* _Problem set_:
1. According to the passage on facet merchandising tests, in which Marqo version did the facets contract ship?
2. Using the passage on facet merchandising tests, explain in one to three sentences how a hash/context-vocab change comes to fail a test on each side even though there is no shared fixture file.

Tests (merchandising_overrides.test.ts + search.test.ts): facet config present ⇒ merchandised facets.fields (typed) + 0-based pins + crossFieldOrderingSettings on the request; config absent ⇒ pass-through (byte-identical to today); client facets ⇒ untouched; below-threshold ⇒ omitted; per-trigger override beats global, with the page → collection remap exercised. Cross-language contract: no shared fixture file — the collection-override md5 (md5("collection|mens-shoes")) is pinned to the same literal in both the proxy test (merchandising_overrides.test.ts) and the exporter test (test_cloudflare_kv_store_client.py::TestFacetExport), with cross-reference comments, so a hash/context-vocab change fails a test on each side (see the §4 revision).
Exit: npm test + npm run lint green (tsc has pre-existing errors — not a gate). Depends on P4 and the Marqo capability — both now landed (facets contract shipped in Marqo 2.28.1: per-field position + crossFieldOrderingSettings).

* _Recorded information_:
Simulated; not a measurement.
{"material": "amorphous Zn₀.₇Zr₀.₃O₀.₇₉N₀.₃₄ on GaN", "family": "amorphous insulators on GaN and silicon carbide", "design": {"channel": "GaN", "host": "Zn", "guest": "Zr", "share": 0.3, "nitrogen": 0.3}, "what": "one periodic stack of amorphous Zn₀.₇Zr₀.₃O₀.₇₉N₀.₃₄ and GaN(0001), with two interfaces", "formula": "Ga120Zn44Zr19H18N144O55", "method": "Quenched from the melt with the learned potential PET-MAD, and partly relaxed in r²SCAN with the channel's inner planes held. The barriers use this stack's line-up, HSE06 edges for the channel, and dielectric-dependent PBE0 edges for the vibrating glass. The channel is two mirrored halves, whose backs are capped with hydrogen and face each other across a gap.", "check_against_measurements": {"summary": "Barriers for holes were compared with 18 photoemission values from three groups, mostly of simple oxides on GaN. A change of insulator within one group's values was 0.63 eV off, against 1.03 eV for predicting no change, but among the metal oxides alone it was hardly better than predicting no change. Barriers for electrons failed the same check (1.6 eV off, no better than no change), and oxynitrides, the interface's own dipole and the other properties are unchecked.", "properties": {"barrier for holes": {"bar": "missed, with an error in a change of 0.63 eV, where 0.5 was allowed and predicting no change gives 1.03", "least_change_taken_as_resolved": "0.65 eV"}}, "failed": {"barrier for electrons": "an error in a change of 1.63 eV, against a bar of 0.50 and 1.60 for predicting no change"}}, "known_limit": "Against 12 measured cases on GaN and SiC, ten of this method's conduction edges were within about 0.8 eV, as often high as low. MgO's was about 3 eV too low, and that of an oxide of Al and Ti 1.5 eV too high. So a change in the barrier for electrons between insulators was no better than predicting none.", "caveats": ["By our own rule, a cell is partly crystallised if its cations' strongest Bragg peak is over half a perfect crystal's. Glassy ones have 0.15 to 0.4 of it, and some lie between.", "The hybrid's gaps of these glasses can miss those of real films by about 2 eV either way. Silica's is 9.9 eV against a measured 8.9 (Afanas'ev and Stesmans, 2000), and MgO's barriers on GaN are 2.3 eV for holes and 0.1 for electrons, against a measured 1.2 and 2.8 (Supardan and colleagues, 2019)."], "against_photoemission": "This very pair wasn't compared. In the check's ZnO on GaN, the barrier for holes is 0.71 eV below one group's measured value. Nitrogen moves the valence edge, and this design may miss by another amount.", "quench_ps": 13.8, "partly_crystallised": false, "strongest_bragg_peak_of_the_cations": 0.25, "barriers_ev": {"electrons": 0.126, "holes":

* _Answers by task_:
1. Marqo 2.28.1.

2. The collection-override md5 (md5("collection|mens-shoes")) is pinned to the same literal in both the proxy test and the exporter test, with cross-reference comments. A hash/context-vocab change therefore fails a test on each side.